Four teams of programmers from the University of Waterloo swept the top spots at an Association for Computing Machinery regional International Collegiate Programming Competition (ICPC) over the weekend.
The teams – each comprised of three undergraduate students from the university’s Faculty of Mathematics – secured first through fourth place, Waterloo’s best-ever result at the annual competition. The field included 130 other teams from the East Central North America region; universities from across Ontario, Ohio, Pennsylvania and Michigan entered teams in the competition that challenges students to solve ten programming problems within a five-hour time limit.
The first place team (Waterloo Black) solved nine of the ten problems and earned the right to compete against 127 of the top teams from universities around the world at the ICPC World Finals in Portugal. The team, comprised of Joakim Blikstad, Jason Yuen and Sean Purcell, will try to become the third Waterloo team to win first place at the World Finals, which have been held annually since 1977.
"The ICPC requires not only virtuoso programming skill, problem experience and speed -- it also relies heavily on teamwork. Each of our teams impressed, not only in the number of the problems they solved but also in finding the first solutions," said Stephen M. Watt, Dean of the Faculty of Mathematics at Waterloo. "Our students faced stiff competition from across our region.

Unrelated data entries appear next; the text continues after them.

Relaxed structures from a DFT study of N on Si's site at the Lomer edge dislocation in Si (Fd-3m)

They can include metastable forms and reference structures, such as a clean host or a free molecule. Learned potentials proposed many of the starting structures, and made any amorphous part.

The defect in the dipole's cell (NSi559, charge -1, net moment 1.9 μB), relaxed in r2SCAN:
560
Lattice="19.118 -19.3038 -1.9265 19.1181 19.3038 1.9234 0 0 15.3992" pbc="T T T"
Si 19.2 -17.25 -0.001
Si 21.218 -15.867 -0.002
Si 17.39 -15.842 -0.001
Si 15.896 -11.679 0.002
Si 19.629 -11.739 -0.003
Si 23.473 -11.73 -0.003
Si 12.072 -11.641 -0.05
Si 14.008 -10.355 -0.031
Si 25.453 -10.363 -0.002
Si 17.785 -10.316 0
Si 21.555 -10.343 -0.003
Si 8.278 -6.482 0
Si 12.119 -6.48 0
Si 15.827 -6.318 0.002
Si 19.538 -6.193 -0.001
Si 23.401 -6.158 -0.003
Si 27.349 -6.026 -0.002
Si 31.267 -6.024 -0.002
Si 10.198 -5.245 0.001
Si 6.495 -5.03 0
Si 13.901 -5.028 0
Si 17.583 -4.822 0
Si 21.402 -4.801 -0.001
Si 25.294 -4.728 -0.003
Si 33.328 -4.725 -0.002
Si 29.31 -4.559 -0.001
Si 9.009 -1.248 0.001
Si 11.393 -1.246 0.002
Si 5.413 -0.768 0.001
Si 14.987 -0.766 -0.001
Si 1.539 -0.711 0
Si 18.849 -0.71 -0.001
Si 22.721 -0.664 -0.006
Si 35.894 -0.659 -0.006
Si 26.669 -0.491 -0.035
Si 31.938 -0.489 -0.035
Si 29.307 3.991 1.809
Si 18.852 -18.593 1.924
Si 17.584 -14.486 1.924
Si 21.4 -14.495 1.923
Si 19.536 -13.106 1.924
Si 23.402 -13.133 1.923
Si 15.828 -12.996 1.924
Si 14.026 -9.057 1.904
Si 10.195 -9.034 1.92
Si 17.785 -8.983 1.925
Si 21.557 -8.951 1.922
Si 25.452 -8.927 1.922
Si 29.31 -8.918 1.923
Si 8.266 -7.766 1.921
Si 12.124 -7.765 1.92
Si 15.873 -7.654 1.914
Si 19.631 -7.56 1.924
Si 23.475 -7.56 1.922
Si 27.378 -7.472 1.922
Si 10.2 -4.001 1.927
Si 6.589 -3.73 1.926
Si 13.813 -3.726 1.926
Si 17.395 -3.468 1.926
Si 21.22 -3.43 1.921
Si 25.172 -3.315 1.909
Si 33.444 -3.309 1.911
Si 29.304 -3.087 1.918
Si 8.512 -2.484 1.926
Si 11.888 -2.484 1.927
Si 4.991 -2.105 1.926
Si 15.412 -2.101 1.925
Si 19.203 -2.054 1.925
Si 23.061 -2.011 1.921
Si 35.562 -2.01 1.92
Si 27.069 -1.851 1.906
Si 31.543 -1.848 1.906
Si 7.945 1.895 1.925
Si 12.454 1.896 1.925
Si 3.942 2.021 1.925
Si 16.445 2.024 1.925
Si 20.296 2.052 1.924
Si 24.089 2.1 1.925
Si 34.518 2.103 1.924
Si 27.617 2.487 1.927
Si 30.995 2.487 1.928
Si 10.201 3.113 1.925
Si 6.049 3.343 1.924
Si 14.346 3.348 1.925
Si 18.286 3.44 1.925
Si 22.103 3.462 1.925
Si 25.688 3.721 1.921
Si 32.921 3.725 1.921
Si 8.26 7.489 1.924
Si 12.129 7.489 1.925
Si 16.031 7.575 1.924
Si 19.873 7.565 1.923
Si 23.605 7.623 1.926
Si 27.431 7.662 1.874
Si 10.196 8.935 1.925
Si 14.054 8.942 1.925
Si 25.494 8.947 1.893
Si 17.949 8.963 1.924
Si 21.718 8.988 1.925
Si 29.31 8.991 1.912
Si 23.687 12.984 1.926
Si 16.103 13.149 1.925
Si 19.973 13.112 1.926
Si 18.109 14.503 1.925
Si 21.933 14.48 1.926
Si 19.203 -17.249 3.849
Si 21.221 -15.866 3.848
Si 17.393 -15.842 3.849
Si 15.896 -11.684 3.85
Si 19.634 -11.737 3.849
Si 23.475 -11.729 3.848
Si 25.455 -10.361 3.848
Si 14.037 -10.317 3.85
Si 17.785 -10.32 3.85
Si 21.559 -10.34 3.849
Si 12.119 -6.491 3.849
Si 15.813 -6.342 3.849
Si 19.537 -6.192 3.847
Si 23.404 -6.152 3.843
Si 27.349 -6.022 3.845
Si 31.267 -6.021 3.846
Si 10.198 -5.255 3.85
Si 6.498 -5.037 3.85
Si 13.898 -5.034 3.849
Si 17.571 -4.837 3.848
Si 21.401 -4.799 3.846
Si 25.297 -4.717 3.84
Si 33.323 -4.715 3.84
Si 29.309 -4.555 3.844
Si 9.01 -1.248 3.849
Si 14.984 -0.766 3.849
Si 18.844 -0.71 3.848
Si 22.712 -0.666 3.847
Si 35.902 -0.66 3.847
Si 26.653 -0.531 3.847
Si 31.953 -0.528 3.847
Si 7.552 0.542 3.85
Si 12.851 0.545 3.85
Si 16.788 0.673 3.85
Si 20.653 0.712 3.849
Si 34.093 0.772 3.848
Si 28.114 1.255 3.848
Si 10.197 4.577 3.85
Si 6.176 4.743 3.849
Si 18.1 4.81 3.849
Si 21.91 4.817 3.85
Si 25.596 5.02 3.847
Si 33.018 5.023 3.847
Si 29.307 5.208 3.797
Si 8.237 6.041 3.85
Si 23.667 6.306 3.848
Si 27.396 6.448 3.839
Si 31.217 6.45 3.839
Si 25.482 10.245 3.828
Si 21.722 10.32 3.85
Si 14.052 10.378 3.85
Si 17.949 10.355 3.85
Si 23.635 11.648 3.838
Si 16.031 11.745 3.849
Si 19.877 11.744 3.85
Si 12.128 11.831 3.85
Si 18.287 15.876 3.848
Si 12.113 -11.583 3.85
Si 8.278 -6.493 3.85
Si 11.393 -1.246 3.85
Si 5.416 -0.769 3.85
Si 1.544 -0.71 3.85
Si 3.609 0.666 3.85
Si 24.519 0.77 3.851
Si 30.493 1.258 3.851
Si 14.214 4.745 3.85
Si 12.157 6.043 3.85
Si 16.104 6.174 3.85
Si 19.963 6.2 3.851
Si 22.123 15.835 3.853
Si 20.312 17.247 3.85
Si 18.853 -18.595 5.773
Si 17.584 -14.486 5.774
Si 21.4 -14.495 5.774
Si 19.536 -13.106 5.773
Si 23.402 -13.133 5.773
Si 15.828 -12.996 5.775
Si 14.027 -9.057 5.796
Si 10.195 -9.034 5.781
Si 17.787 -8.982 5.773
Si 21.56 -8.946 5.773
Si 25.453 -8.924 5.773
Si 29.31 -8.915 5.773
Si 8.266 -7.766 5.78
Si 12.124 -7.764 5.779
Si 15.874 -7.653 5.784
Si 19.633 -7.558 5.773
Si 23.48 -7.553 5.773
Si 27.378 -7.467 5.773
Si 10.2 -4.001 5.772
Si 6.59 -3.73 5.773
Si 13.812 -3.727 5.773
Si 17.392 -3.469 5.769
Si 21.217 -3.432 5.772
Si 25.16 -3.331 5.772
Si 33.455 -3.326 5.773
Si 29.305 -3.097 5.773
Si 8.512 -2.485 5.773
Si 11.888 -2.484 5.774
Si 4.992 -2.106 5.774
Si 15.411 -2.102 5.772
Si 19.2 -2.055 5.771
Si 23.058 -2.015 5.773
Si 35.567 -2.014 5.772
Si 27.053 -1.88 5.772
Si 31.558 -1.881 5.773
Si 7.946 1.895 5.774
Si 12.452 1.896 5.774
Si 3.944 2.021 5.775
Si 16.443 2.024 5.774
Si 20.292 2.053 5.773
Si 24.085 2.1 5.774
Si 34.521 2.104 5.772
Si 27.611 2.483 5.773
Si 30.996 2.486 5.774
Si 10.201 3.113 5.775
Si 6.051 3.343 5.774
Si 14.344 3.348 5.775
Si 18.283 3.441 5.775
Si 22.1 3.461 5.774
Si 25.685 3.721 5.773
Si 32.922 3.724 5.773
Si 29.302 3.991 5.773
Si 8.26 7.49 5.775
Si 12.128 7.491 5.775
Si 16.029 7.576 5.775
Si 19.867 7.568 5.775
Si 23.606 7.618 5.774
Si 27.389 7.72 5.774
Si 10.195 8.937 5.775
Si 14.053 8.944 5.776
Si 17.945 8.966 5.776
Si 21.717 8.983 5.774
Si 25.465 8.986 5.774
Si 29.31 8.996 5.774
Si 23.702 12.96 5.773
Si 19.974 13.112 5.774
Si 16.1 13.155 5.77
Si 18.11 14.505 5.773
Si 21.944 14.465 5.773
Si 19.2 -17.251 7.698
Si 21.218 -15.867 7.698
Si 17.39 -15.843 7.698
Si 15.897 -11.679 7.697
Si 19.63 -11.738 7.699
Si 23.474 -11.729 7.698
Si 12.072 -11.641 7.749
Si 14.008 -10.355 7.731
Si 25.454 -10.361 7.698
Si 17.785 -10.315 7.698
Si 21.556 -10.341 7.697
Si 8.278 -6.481 7.701
Si 12.119 -6.479 7.7
Si 15.828 -6.317 7.697
Si 19.54 -6.191 7.698
Si 23.405 -6.151 7.702
Si 27.349 -6.021 7.7
Si 31.266 -6.02 7.7
Si 10.198 -5.245 7.7
Si 6.495 -5.03 7.7
Si 13.902 -5.027 7.7
Si 17.583 -4.821 7.697
Si 21.403 -4.798 7.699
Si 25.298 -4.716 7.705
Si 33.322 -4.715 7.706
Si 29.309 -4.554 7.702
Si 9.01 -1.249 7.698
Si 11.393 -1.247 7.699
Si 5.416 -0.769 7.699
Si 14.984 -0.767 7.697
Si 1.545 -0.713 7.699
Si 18.843 -0.713 7.697
Si 22.712 -0.666 7.698
Si 35.902 -0.661 7.697
Si 26.653 -0.531 7.699
Si 31.954 -0.528 7.699
Si 7.552 0.542 7.699
Si 12.85 0.545 7.699
Si 3.609 0.666 7.699
Si 16.788 0.672 7.698
Si 20.652 0.71 7.697
Si 24.518 0.77 7.697
Si 34.093 0.772 7.696
Si 28.114 1.254 7.697
Si 30.493 1.257 7.697
Si 10.197 4.577 7.7
Si 6.176 4.743 7.699
Si 14.214 4.745 7.7
Si 18.1 4.81 7.7
Si 21.911 4.817 7.699
Si 25.596 5.02 7.7
Si 33.017 5.023 7.7
Si 29.307 5.208 7.75
Si 8.237 6.041 7.7
Si 12.157 6.043 7.7
Si 16.105 6.174 7.701
Si 19.963 6.2 7.699
Si 23.667 6.306 7.699
Si 27.396 6.448 7.708
Si 31.217 6.449 7.708
Si 25.481 10.246 7.72
Si 21.721 10.321 7.698
Si 14.051 10.381 7.7
Si 17.945 10.36 7.7
Si 23.634 11.649 7.709
Si 19.876 11.746 7.699
Si 12.127 11.836 7.7
Si 16.026 11.754 7.7
Si 22.125 15.834 7.695
Si 18.29 15.874 7.699
Si 20.315 17.245 7.696
Si 18.841 -18.594 9.623
Si 17.577 -14.489 9.625
Si 21.396 -14.496 9.624
Si 19.532 -13.108 9.625
Si 23.4 -13.134 9.623
Si 15.84 -12.981 9.622
Si 10.195 -9.021 9.629
Si 14.046 -9.023 9.622
Si 17.79 -8.98 9.623
Si 21.559 -8.95 9.622
Si 25.453 -8.926 9.623
Si 29.31 -8.918 9.623
Si 8.264 -7.755 9.627
Si 12.126 -7.754 9.626
Si 15.891 -7.631 9.622
Si 19.635 -7.558 9.622
Si 23.477 -7.559 9.622
Si 27.378 -7.472 9.623
Si 10.2 -3.996 9.624
Si 6.588 -3.725 9.625
Si 13.814 -3.722 9.624
Si 17.397 -3.463 9.623
Si 21.22 -3.43 9.624
Si 25.172 -3.314 9.635
Si 33.444 -3.309 9.636
Si 29.304 -3.086 9.628
Si 8.511 -2.481 9.624
Si 11.889 -2.48 9.625
Si 4.99 -2.102 9.625
Si 15.413 -2.098 9.623
Si 19.206 -2.051 9.624
Si 23.062 -2.011 9.625
Si 35.562 -2.009 9.625
Si 27.069 -1.85 9.64
Si 31.543 -1.848 9.64
Si 7.945 1.894 9.624
Si 12.454 1.895 9.624
Si 3.942 2.02 9.625
Si 16.446 2.023 9.624
Si 20.296 2.05 9.623
Si 24.089 2.099 9.622
Si 34.518 2.103 9.621
Si 27.617 2.487 9.619
Si 30.995 2.487 9.62
Si 10.201 3.113 9.625
Si 6.049 3.343 9.624
Si 14.346 3.347 9.625
Si 18.286 3.439 9.624
Si 22.103 3.461 9.623
Si 25.687 3.721 9.626
Si 32.921 3.725 9.625
Si 8.26 7.49 9.624
Si 12.128 7.491 9.624
Si 16.031 7.575 9.625
Si 19.872 7.567 9.624
Si 23.605 7.623 9.621
Si 10.195 8.937 9.624
Si 14.054 8.943 9.625
Si 17.948 8.965 9.624
Si 21.717 8.988 9.622
Si 29.31 8.991 9.635
Si 23.686 12.985 9.622
Si 19.972 13.114 9.624
Si 16.099 13.156 9.63
Si 18.107 14.506 9.625
Si 21.932 14.481 9.623
Si 29.306 3.991 9.737
Si 27.43 7.662 9.673
Si 25.494 8.947 9.655
Si 19.15 -17.244 11.549
Si 21.189 -15.867 11.548
Si 17.322 -15.838 11.548
Si 15.905 -11.675 11.549
Si 19.635 -11.738 11.548
Si 23.476 -11.73 11.547
Si 12.131 -11.565 11.549
Si 25.455 -10.362 11.547
Si 14.054 -10.3 11.549
Si 17.793 -10.313 11.548
Si 21.559 -10.342 11.547
Si 12.12 -6.476 11.549
Si 15.827 -6.318 11.549
Si 19.538 -6.192 11.547
Si 23.402 -6.158 11.547
Si 27.349 -6.025 11.548
Si 31.267 -6.024 11.548
Si 10.198 -5.243 11.55
Si 6.494 -5.028 11.55
Si 13.903 -5.025 11.549
Si 17.583 -4.822 11.548
Si 21.402 -4.801 11.547
Si 25.294 -4.728 11.548
Si 33.328 -4.725 11.549
Si 29.309 -4.559 11.547
Si 9.01 -1.246 11.55
Si 14.988 -0.765 11.549
Si 7.55 0.543 11.55
Si 12.853 0.546 11.549
Si 3.603 0.667 11.55
Si 16.794 0.673 11.549
Si 20.664 0.711 11.547
Si 24.532 0.77 11.548
Si 34.08 0.772 11.546
Si 10.197 4.577 11.549
Si 6.174 4.742 11.549
Si 14.216 4.744 11.55
Si 21.917 4.814 11.55
Si 25.58 5.036 11.542
Si 33.034 5.039 11.541
Si 8.236 6.04 11.549
Si 12.158 6.043 11.55
Si 23.656 6.32 11.546
Si 21.718 10.323 11.547
Si 25.462 10.28 11.547
Si 14.051 10.379 11.55
Si 17.947 10.356 11.549
Si 16.029 11.745 11.55
Si 19.873 11.746 11.548
Si 23.617 11.671 11.546
Si 12.127 11.832 11.55
Si 22.12 15.84 11.549
Si 20.31 17.25 11.549
Si 8.277 -6.478 11.55
Si 11.393 -1.244 11.55
Si 5.412 -0.767 11.551
Si 1.538 -0.709 11.552
Si 18.851 -0.709 11.55
Si 22.721 -0.664 11.552
Si 35.894 -0.659 11.551
Si 26.669 -0.492 11.581
Si 31.937 -0.489 11.581
Si 28.124 1.326 11.577
Si 30.483 1.329 11.579
Si 18.105 4.807 11.55
Si 16.107 6.172 11.55
Si 19.967 6.198 11.55
Si 27.443 6.369 11.624
Si 31.17 6.37 11.624
Si 18.287 15.877 11.551
Si 29.307 5.007 11.848
Si 18.842 -18.595 13.475
Si 17.576 -14.488 13.472
Si 21.395 -14.496 13.472
Si 19.531 -13.108 13.471
Si 23.399 -13.134 13.471
Si 15.839 -12.981 13.476
Si 10.195 -9.021 13.471
Si 14.047 -9.023 13.476
Si 17.79 -8.98 13.475
Si 21.559 -8.951 13.472
Si 25.453 -8.927 13.472
Si 29.31 -8.919 13.473
Si 8.264 -7.756 13.473
Si 12.127 -7.754 13.473
Si 15.892 -7.632 13.476
Si 19.635 -7.559 13.473
Si 23.477 -7.561 13.472
Si 27.378 -7.473 13.472
Si 10.2 -3.996 13.475
Si 6.589 -3.726 13.475
Si 13.813 -3.722 13.475
Si 17.396 -3.465 13.473
Si 21.218 -3.433 13.473
Si 25.16 -3.332 13.472
Si 33.456 -3.327 13.473
Si 29.305 -3.098 13.473
Si 8.511 -2.481 13.474
Si 11.889 -2.48 13.475
Si 4.99 -2.103 13.476
Si 15.413 -2.1 13.474
Si 19.204 -2.053 13.474
Si 23.06 -2.019 13.473
Si 35.565 -2.016 13.472
Si 27.055 -1.878 13.472
Si 31.556 -1.88 13.473
Si 7.939 1.895 13.475
Si 12.46 1.896 13.475
Si 3.921 2.022 13.475
Si 16.467 2.025 13.474
Si 20.346 2.055 13.474
Si 24.196 2.106 13.473
Si 34.412 2.109 13.472
Si 27.827 2.712 13.472
Si 30.78 2.715 13.473
Si 10.201 3.114 13.474
Si 6.039 3.343 13.474
Si 14.356 3.348 13.475
Si 18.316 3.439 13.475
Si 22.17 3.466 13.474
Si 25.776 3.774 13.473
Si 32.832 3.777 13.473
N 29.305 3.923 13.473
Si 8.26 7.489 13.474
Si 12.128 7.489 13.474
Si 16.029 7.575 13.474
Si 19.867 7.567 13.474
Si 23.597 7.627 13.473
Si 27.372 7.739 13.473
Si 10.196 8.935 13.474
Si 14.053 8.943 13.474
Si 17.945 8.964 13.474
Si 21.71 8.99 13.473
Si 25.448 9.002 13.473
Si 29.311 8.997 13.473
Si 23.688 12.984 13.473
Si 16.103 13.149 13.474
Si 19.973 13.113 13.474
Si 18.109 14.503 13.474
Si 21.933 14.48 13.474
Si 29.307 5.007 15.097
Si 27.443 6.369 15.322
Si 31.17 6.37 15.321
Si 7.55 0.542 15.4
Si 12.853 0.545 15.4
Si 3.603 0.666 15.4
Si 16.794 0.672 15.4
Si 20.663 0.709 15.401
Si 24.531 0.77 15.399
Si 34.08 0.772 15.399
Si 28.124 1.326 15.367
Si 30.484 1.329 15.367
Si 10.197 4.577 15.399
Si 6.174 4.742 15.399
Si 14.216 4.745 15.399
Si 18.105 4.808 15.398
Si 21.918 4.814 15.397
Si 25.58 5.036 15.404
Si 33.034 5.039 15.404
Si 8.236 6.04 15.398
Si 12.158 6.042 15.399
Si 16.107 6.172 15.399
Si 19.968 6.197 15.397
Si 23.657 6.32 15.4
Si 21.718 10.323 15.399
Si 25.462 10.279 15.4
Si 14.051 10.378 15.399
Si 17.947 10.355 15.4
Si 16.029 11.745 15.399
Si 19.873 11.746 15.399
Si 23.617 11.671 15.401
Si 12.127 11.831 15.399
Si 22.122 15.838 15.4
Si 18.29 15.872 15.399
Si 20.312 17.247 15.399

We congratulate all four teams on their impressive performance, and look forward to watching the Waterloo Black team compete at the world finals in Porto this spring."
Coached by Ondrej Lhotak and Troy Vasiga, faculty members in the David R. Cheriton School of Computer Science, and sponsored by Wish, Waterloo’s teams were selected in preliminary competitions open to students from all faculties earlier in the fall.